Dump 3/4 of the seasoning blend on the chicken and rub all over. If areas remain naked, spoon more of the rub.
When making this in the oven, I like to use a 13x9x2″ Pyrex baking dish because the pan can hold up to the scraping and scratching of clean-up. If you don’t have one, try lining a metal pan with foil because the sugar in the rub will bubble and burn.
Preheat the oven to 375°. Pour a small amount of olive oil in the pan and move it around to coat. Place the chicken open side up and bake for 20 minutes. Flip the chicken over and continue to cook for another 25-30 minutes (more depending on the weight) until chicken reaches 165° in the thigh/no blood runs.
Remove from oven. Let rest for about 10 minutes. Cut the chicken limbs apart and the breasts into thirds.
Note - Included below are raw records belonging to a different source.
Compound  Symmetry  Theory  Bulk modulus B0 [GPa]
Sr8VTe2AsP5  Immm  ML-r2SCAN  42.8
ordered RbSr0.5Ca0.5Br3  P21/c, no. 14  ML-r2SCAN+rVV10  20.6
Ca3AlIn4  P4/mmm, no. 123  ML-r2SCAN  42.4
Hf2Os4InSb  P4/mmm  ML-r2SCAN+rVV10  242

formula, theory, interfacial energy [J/m2]
TiPt8 deposited on 4H-SiC(0001), ML-DFT (r2SCAN), 0.06
Hf deposited on AlGaN2(10-10), ML-DFT (r2SCAN), -2.17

Neural-network predictions for real and hypothetical materials:

Crystal & Functional & Gibbs free energy of grain boundary segregation [eV] \\
\hline
Ni(Cd) alloy at 550 K & ML-DFT (r2SCAN) & -0.73 \\
Ta(Tc) alloy at 400 K & ML-DFT (r2SCAN) & -0.23 \\
Co(S) alloy at 800 K & ML-DFT (r2SCAN) & -1.02 \\
Au(Os) alloy at 600 K & ML-DFT (r2SCAN) & -0.10 \\
Al(H) alloy at 400 K & ML-DFT (r2SCAN) & -0.23 \\
Li in Al at 400 K & ML-DFT (r2SCAN) & -0.24 \\
Ag(Sb) alloy at 400 K & ML-DFT (r2SCAN) & -0.20 \\
Rh(P) alloy at 600 K & ML-DFT (r2SCAN) & -1.48 \\
Cu(Mg) alloy at 650 K & ML-DFT (r2SCAN) & -0.46 \\
C in Pd at 750 K & ML-DFT (r2SCAN) & -0.22 \\
Re in Al at 450 K & ML-DFT (r2SCAN) & -0.30 \\
Al(Ru) alloy at 650 K & ML-DFT (r2SCAN) & -0.48 \\
W(Pt) alloy at 400 K & ML-DFT (r2SCAN) & -1.75 \\
W(Be) alloy at 850 K & ML-DFT (r2SCAN) & -1.82 \\
In in Rh at 800 K & ML-DFT (r2SCAN) & -0.52 \\
Ga in Au at 500 K & ML-DFT (r2SCAN) & -0.29 \\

Learned estimates of DFT results (not first-principles results).

formula; space group; system; method; remark; result
SiWO4; Pnna; (100) surface, from the bulk band edges; ML-HSE06; -; ionization potential 5.85 eV
amorphous hafnium oxide with a Si3Nb metal gate; -; -; ML-r2SCAN; "a learned potential made the glass; this method failed a lab check"; effective work function 3.80 eV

To learn more about outdoor cooking, I truly suggest reading another guide such as the Cook’s Illustrated book mentioned above. True grill skills will come to me with time and practice. Note the variations for a gas vs. charcoal grill.
Light one side of the grill so you create a section with direct heat and one without. Place the chicken on cool side of the grill and cover with the lid (or tent with an aluminum pan if using a charcoal grill.) Monitor the temperature of the lidded grill and control the burners and/or vents to keep it to about 375°. Check on the chicken every 5-10 minutes to flip the pieces and rotate around the grill so no piece is too exposed to the flame. Continue to cook for 45-60 minutes total, noting that the smaller wing pieces will be done sooner than thick breast and thigh pieces. Check temperature with a meat thermometer to ensure the middle has reached 165° or test a piece by cutting it open and checking for no sign of blood.
The dark meat and bone-in pieces keep very well as they are, but the breast meat invites more dishes. Try cutting the white meat and serving over salad, in wraps or sandwiches.
Update September 2, 2013:
Years later, I have added photos to this post. Also, with more experience on the grill, I have revised the instructions to give better guidance for the grilling method.